▶ [DIRECTIONS]:
Print nothing but the lines below starting at the line that holds "AlF3 adsorbed on" and ending at the line that holds "SiCl4/fluorinated m-ZrO2(-111) (18.0", including both, each exactly as written.

▶ [RECORDS PROVIDED]:

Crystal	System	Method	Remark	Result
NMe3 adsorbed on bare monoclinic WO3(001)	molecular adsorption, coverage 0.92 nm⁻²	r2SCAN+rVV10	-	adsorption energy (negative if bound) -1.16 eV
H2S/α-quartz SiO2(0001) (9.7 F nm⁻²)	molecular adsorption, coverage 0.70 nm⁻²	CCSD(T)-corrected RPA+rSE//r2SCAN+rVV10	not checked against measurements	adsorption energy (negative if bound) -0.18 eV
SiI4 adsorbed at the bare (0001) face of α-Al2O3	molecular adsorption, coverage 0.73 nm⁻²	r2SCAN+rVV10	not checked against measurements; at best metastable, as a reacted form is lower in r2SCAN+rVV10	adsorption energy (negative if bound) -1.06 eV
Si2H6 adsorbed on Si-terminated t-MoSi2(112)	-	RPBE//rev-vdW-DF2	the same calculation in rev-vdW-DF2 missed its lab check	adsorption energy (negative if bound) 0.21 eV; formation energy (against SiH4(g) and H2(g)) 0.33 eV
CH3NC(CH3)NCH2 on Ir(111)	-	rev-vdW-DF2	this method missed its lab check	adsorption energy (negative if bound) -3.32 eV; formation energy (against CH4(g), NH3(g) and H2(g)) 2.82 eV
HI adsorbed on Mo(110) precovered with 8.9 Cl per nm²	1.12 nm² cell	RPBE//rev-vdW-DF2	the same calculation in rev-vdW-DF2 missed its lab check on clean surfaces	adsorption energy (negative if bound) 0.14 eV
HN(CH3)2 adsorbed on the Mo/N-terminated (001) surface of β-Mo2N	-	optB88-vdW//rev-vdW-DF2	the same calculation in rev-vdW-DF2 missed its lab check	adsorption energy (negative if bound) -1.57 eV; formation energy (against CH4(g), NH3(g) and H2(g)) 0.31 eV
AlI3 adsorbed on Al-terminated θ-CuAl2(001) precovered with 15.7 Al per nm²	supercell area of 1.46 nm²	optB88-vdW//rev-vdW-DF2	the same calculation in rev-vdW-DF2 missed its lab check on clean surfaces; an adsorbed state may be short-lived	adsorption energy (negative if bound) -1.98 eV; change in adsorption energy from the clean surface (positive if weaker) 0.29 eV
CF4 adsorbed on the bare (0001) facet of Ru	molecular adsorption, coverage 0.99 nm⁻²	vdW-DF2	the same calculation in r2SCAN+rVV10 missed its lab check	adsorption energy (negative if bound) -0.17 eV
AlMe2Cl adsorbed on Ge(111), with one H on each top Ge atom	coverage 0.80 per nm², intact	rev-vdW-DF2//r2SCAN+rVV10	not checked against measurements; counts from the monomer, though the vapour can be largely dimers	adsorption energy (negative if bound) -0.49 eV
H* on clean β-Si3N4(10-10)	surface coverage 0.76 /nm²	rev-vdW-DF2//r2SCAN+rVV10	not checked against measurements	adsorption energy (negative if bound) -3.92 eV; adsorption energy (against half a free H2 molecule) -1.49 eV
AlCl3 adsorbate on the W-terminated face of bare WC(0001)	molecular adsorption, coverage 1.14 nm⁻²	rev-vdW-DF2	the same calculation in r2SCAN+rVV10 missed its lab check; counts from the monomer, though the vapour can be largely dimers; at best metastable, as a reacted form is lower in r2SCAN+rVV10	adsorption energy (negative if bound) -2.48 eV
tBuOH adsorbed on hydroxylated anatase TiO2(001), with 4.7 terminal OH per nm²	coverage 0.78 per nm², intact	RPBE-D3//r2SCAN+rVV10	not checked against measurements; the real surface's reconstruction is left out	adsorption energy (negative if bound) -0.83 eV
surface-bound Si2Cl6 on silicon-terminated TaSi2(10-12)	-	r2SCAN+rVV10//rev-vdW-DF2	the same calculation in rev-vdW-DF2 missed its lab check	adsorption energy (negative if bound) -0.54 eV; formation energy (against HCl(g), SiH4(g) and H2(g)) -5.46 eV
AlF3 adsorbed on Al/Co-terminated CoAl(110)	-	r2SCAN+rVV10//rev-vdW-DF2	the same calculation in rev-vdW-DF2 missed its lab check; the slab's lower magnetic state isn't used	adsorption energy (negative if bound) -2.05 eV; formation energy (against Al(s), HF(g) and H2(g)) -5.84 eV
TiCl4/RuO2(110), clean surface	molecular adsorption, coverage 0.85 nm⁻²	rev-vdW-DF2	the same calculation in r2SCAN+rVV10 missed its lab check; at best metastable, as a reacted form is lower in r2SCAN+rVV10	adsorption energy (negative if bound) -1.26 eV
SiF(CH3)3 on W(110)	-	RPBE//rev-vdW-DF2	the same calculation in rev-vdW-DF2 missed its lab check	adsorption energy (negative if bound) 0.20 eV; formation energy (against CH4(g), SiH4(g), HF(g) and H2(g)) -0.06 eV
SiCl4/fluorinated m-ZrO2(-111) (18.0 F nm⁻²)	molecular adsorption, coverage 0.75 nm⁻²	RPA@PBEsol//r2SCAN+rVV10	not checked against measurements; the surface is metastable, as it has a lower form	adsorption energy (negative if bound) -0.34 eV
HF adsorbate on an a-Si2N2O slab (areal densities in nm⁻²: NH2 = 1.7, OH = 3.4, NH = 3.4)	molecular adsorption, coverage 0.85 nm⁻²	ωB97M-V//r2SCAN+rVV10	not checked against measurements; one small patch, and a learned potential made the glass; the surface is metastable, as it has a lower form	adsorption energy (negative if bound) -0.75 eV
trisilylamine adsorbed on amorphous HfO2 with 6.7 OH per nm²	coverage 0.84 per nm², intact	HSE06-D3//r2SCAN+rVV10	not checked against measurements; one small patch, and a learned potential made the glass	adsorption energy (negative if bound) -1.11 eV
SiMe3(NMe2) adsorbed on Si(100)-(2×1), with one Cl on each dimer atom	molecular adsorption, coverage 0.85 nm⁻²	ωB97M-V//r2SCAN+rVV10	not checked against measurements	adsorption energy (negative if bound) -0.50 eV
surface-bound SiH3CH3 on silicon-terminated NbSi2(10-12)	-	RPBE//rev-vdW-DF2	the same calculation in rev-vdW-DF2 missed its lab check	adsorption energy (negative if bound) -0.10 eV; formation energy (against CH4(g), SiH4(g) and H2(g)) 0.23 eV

...

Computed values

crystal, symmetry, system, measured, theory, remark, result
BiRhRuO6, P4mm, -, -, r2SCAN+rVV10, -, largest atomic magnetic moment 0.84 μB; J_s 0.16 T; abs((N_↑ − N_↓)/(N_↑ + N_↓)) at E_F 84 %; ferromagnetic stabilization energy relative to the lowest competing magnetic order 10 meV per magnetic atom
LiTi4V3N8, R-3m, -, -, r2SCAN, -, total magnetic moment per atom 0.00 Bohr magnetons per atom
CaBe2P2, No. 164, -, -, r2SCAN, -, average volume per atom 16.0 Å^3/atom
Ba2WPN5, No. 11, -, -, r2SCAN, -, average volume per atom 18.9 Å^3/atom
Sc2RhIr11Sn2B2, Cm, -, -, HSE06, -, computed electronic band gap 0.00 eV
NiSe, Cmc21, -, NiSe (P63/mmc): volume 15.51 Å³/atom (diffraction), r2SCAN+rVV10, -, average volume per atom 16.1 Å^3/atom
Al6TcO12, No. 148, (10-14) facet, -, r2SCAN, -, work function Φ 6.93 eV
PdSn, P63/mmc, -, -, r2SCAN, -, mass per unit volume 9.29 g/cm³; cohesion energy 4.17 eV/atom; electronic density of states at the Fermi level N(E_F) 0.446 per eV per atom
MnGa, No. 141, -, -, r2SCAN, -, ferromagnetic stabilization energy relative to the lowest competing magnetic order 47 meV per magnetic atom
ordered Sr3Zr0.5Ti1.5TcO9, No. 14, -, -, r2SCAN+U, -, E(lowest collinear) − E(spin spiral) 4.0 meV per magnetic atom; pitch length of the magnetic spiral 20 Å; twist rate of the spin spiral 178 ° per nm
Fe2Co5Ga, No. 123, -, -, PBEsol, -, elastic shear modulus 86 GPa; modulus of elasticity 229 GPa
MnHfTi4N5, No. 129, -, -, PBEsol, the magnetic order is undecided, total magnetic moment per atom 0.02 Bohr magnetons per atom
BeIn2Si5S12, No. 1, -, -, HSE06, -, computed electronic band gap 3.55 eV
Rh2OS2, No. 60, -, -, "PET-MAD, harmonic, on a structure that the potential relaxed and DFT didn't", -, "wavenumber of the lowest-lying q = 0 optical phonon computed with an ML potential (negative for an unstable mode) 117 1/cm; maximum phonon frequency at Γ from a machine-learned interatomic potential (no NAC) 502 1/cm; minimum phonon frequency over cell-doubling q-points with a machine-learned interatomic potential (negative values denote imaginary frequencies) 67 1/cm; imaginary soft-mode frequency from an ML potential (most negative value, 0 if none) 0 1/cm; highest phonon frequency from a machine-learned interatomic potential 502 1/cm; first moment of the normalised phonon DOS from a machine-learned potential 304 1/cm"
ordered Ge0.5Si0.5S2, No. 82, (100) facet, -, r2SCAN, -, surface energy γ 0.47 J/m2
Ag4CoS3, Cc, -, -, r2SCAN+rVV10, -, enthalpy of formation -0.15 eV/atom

▶ [SOLUTION TO THIS EXERCISE]:
AlF3 adsorbed on Al/Co-terminated CoAl(110)	-	r2SCAN+rVV10//rev-vdW-DF2	the same calculation in rev-vdW-DF2 missed its lab check; the slab's lower magnetic state isn't used	adsorption energy (negative if bound) -2.05 eV; formation energy (against Al(s), HF(g) and H2(g)) -5.84 eV
TiCl4/RuO2(110), clean surface	molecular adsorption, coverage 0.85 nm⁻²	rev-vdW-DF2	the same calculation in r2SCAN+rVV10 missed its lab check; at best metastable, as a reacted form is lower in r2SCAN+rVV10	adsorption energy (negative if bound) -1.26 eV
SiF(CH3)3 on W(110)	-	RPBE//rev-vdW-DF2	the same calculation in rev-vdW-DF2 missed its lab check	adsorption energy (negative if bound) 0.20 eV; formation energy (against CH4(g), SiH4(g), HF(g) and H2(g)) -0.06 eV
SiCl4/fluorinated m-ZrO2(-111) (18.0 F nm⁻²)	molecular adsorption, coverage 0.75 nm⁻²	RPA@PBEsol//r2SCAN+rVV10	not checked against measurements; the surface is metastable, as it has a lower form	adsorption energy (negative if bound) -0.34 eV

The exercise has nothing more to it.